The Rusty Nail. Photo by iPhone (miss you, Donna!).

“You’re gonna be a Scotch drinker,” my Grandma Rose said to me at the end of a Christmas dinner, with an approving smile.

I was all of about six years old. This was still the 1960s and everybody drank. I had asked for, and was given, a sip of my father’s after-dinner cordial, a tiny glass of Drambuie, and had claimed to like it. I did like it, in fact—unlike that nasty martini my father would often have (story of that first taste here). The Drambuie was syrupy sweet and I marveled at the way the alcohol seemed to blow up inside my mouth. Alas, a sip was all I would get. My tastes today, contrary to Rose’s prediction, run to bourbon, but I still love the flavor of Drambuie, the Scotch-based liqueur. It and the bottle bring me back to my childhood home on Norwood Road, and my aunt and uncle’s home on Blackmore Road, where Drambuie was often served. Indeed, the bottle pictured here was purchased by my father.

And it was my father who, many year later, when I was in my early twenties, asked me after a more ordinary weekend meal, if I’d like an after-dinner drink. “How about a Rusty Nail?” he asked.

“What’s a Rusty Nail?” I asked.

This made him happy, and he said, “Let me make you one!”

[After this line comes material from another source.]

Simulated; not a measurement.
{"formula": "CaLaFe2O6", "space_group": "Pmn2_1", "property": "surface energy and band edges", "of": {"face": "(1 0 0)", "terminations": ["CaLaO2, with 2 O at 1.63 Å beneath it as cut", "2 O, with 2 Fe at 0.27 Å beneath it as cut"]}, "method": {"name": "r²SCAN on a slab", "program": "dft"}, "notes": ["The slab's two sides differ, so its energy and stress are their means, and any pair of numbers is in the order of the terminations.", "The slab is bare and stoichiometric. A learned potential (PET-OMat) chose its cut.", "The remaining notes are on the crystal's structure and ground state.", "r²SCAN can choose the wrong magnetic order, or give one to a crystal that really has none."], "caution": "Some of these results are doubtful; see the notes after them.", "values": {"mean_surface_energy_J_per_m2": null, "ionisation_energy_eV": null, "electron_affinity_eV": null}, "structure": {"cell": {"a": 7.607, "b": 5.527, "c": 5.417}, "sites": [["Ca", "2a", 0, 0.2043, 0], ["La", "2a", 0, 0.7161, 0.4844], ["Fe", "4b", 0.2474, 0.2486, 0.4889], ["O", "2a", 0, 0.2618, 0.5691], ["O", "2a", 0, 0.7604, 0.9335], ["O", "4b", 0.2115, 0.4534, 0.2109], ["O", "4b", 0.2174, 0.9611, 0.2662]], "relaxed_in": "r²SCAN", "starting_structure": "a calculated one from the Materials Project", "slab": {"atoms": 120, "thickness_A": 22.8, "surface_cell": {"a": 7.74, "b": 7.74, "gamma": 91.2}}}, "ground_state": {"method": "r²SCAN", "program": "dft", "energy_above_hull_meV_per_atom": 5, "magnetic_order": "antiferromagnetic"}, "notes_on_the_results": {"notes": ["As cut, the slab seems to have an electric field inside, from a polar cut or from charge that passes between its sides, and it wasn't relaxed. Another termination of this face needn't have one. Such a field tilts a slab's levels, and makes its energy depend on its thickness. So its figures are unreliable, and none is given as a value.", "The cut breaks 10.0 Ca–O (2.39 to 2.66 Å), 10.0 La–O (2.46 to 2.67 Å) and 6.7 Fe–O (1.91 to 1.98 Å) bonds per nm², for the two new faces together.", "In r²SCAN+U (U = 2.5 eV on Fe) the crystal is a metal. Here it's relaxed and cut without the U, which our slabs keep only for closed shells, or for magnets with a clear gap. The slab's d or f electrons may still have settled in other orbitals than the crystal's, which isn't checked directly.", "The remaining notes are on the crystal's structure and ground state.", "In its magnetic order, a distortion strains the crystal by up to 0.2% and shifts atoms by up to 0.04 Å, which is averaged out in the structure that is given.", "Without a U, the gap in r²SCAN of a compound with moments on an open d shell can be several times too narrow."], "on_the_method": {"known_error": "None applies, since it gives no value."}}, "run_times": {"this_property": ["The learned potential PET-OMat, first guess at the structure, which DFT may not use (40 atoms): 10 s on 4 vCPUs (AMD EPYC).", "The learned potential PET-OMat, screening and relaxations of candidate slabs, 4 runs: from 1.9 min (at most 96 atoms, 1 face) to 8.2 min (at most 200 atoms, 8 faces) on 16 vCPUs (AMD EPYC), summing to 15 min.", "r²SCAN relaxation in a fixed cell, 6 runs (9 k-points, spin-polarised, cell with vacuum): from 2.1 min (80 atoms, 8 steps) to 16 min (120 atoms, 7 steps) on 16 vCPUs, summing to 53 min.", "r²SCAN single point, 16 runs (spin-polarised): from 32 s (40 atoms, 63 k-points) to 16 min (40 atoms, 441 k-points) on 16 vCPUs, summing to 80 min.", "r²SCAN single point, 2 runs (120 atoms, 49 k-points, spin-polarised, cell with vacuum): 14 to 16 min each on 32 vCPUs (Intel Xeon).", "r²SCAN single point with band energies, 5 runs (spin-polarised): from 37 s (40 atoms, 16 k-points, bands at 1 k-point) to 8.3 min (120 atoms, 12 k-points, bands at 14 k-points, cell with vacuum) on 16 vCPUs, summing to 22 min.", "HSE06 single point with band energies, 2 runs (40 atoms, 16 k-points, bands at 6 k-points, spin-polarised): 2.7 to 5.7 min each on 32 vCPUs (Intel Xeon).", "PBEsol+U single point, 2 runs (40 atoms, 9 k-points, spin-polarised): 39 to 54 s each on 4 vCPUs (Intel Xeon).", "PBEsol+U search for the lowest filling of the orbitals (40 atoms, 9 k-points, spin-polarised, light settings): 59 s on 4 vCPUs (Intel Xeon).", "HSE06 single point, 3 runs (80 atoms, spin-polarised, cell with vacuum): from 3.1 min (4 k-points) to 17 min (9 k-points) on 16 vCPUs, summing to 24 min.", "Together these used 72 vCPU-hours.", "These runs were for 4 cuts of its faces together."]}}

And so, about a quarter century ago, I had my first Rusty Nail. I loved everything about it, not least of which was the name. What a great name for a cocktail.

As I’m lacking here in Scotch-based cocktails, and thinking of my dad as the holidays approach (well, actually, my dear old dad, gone five years now, is never far from my thoughts), and feeling an urge for a warm, rich cocktail on a chilly Friday evening, home at last after being gone most of the fall, a Rusty Nail it is.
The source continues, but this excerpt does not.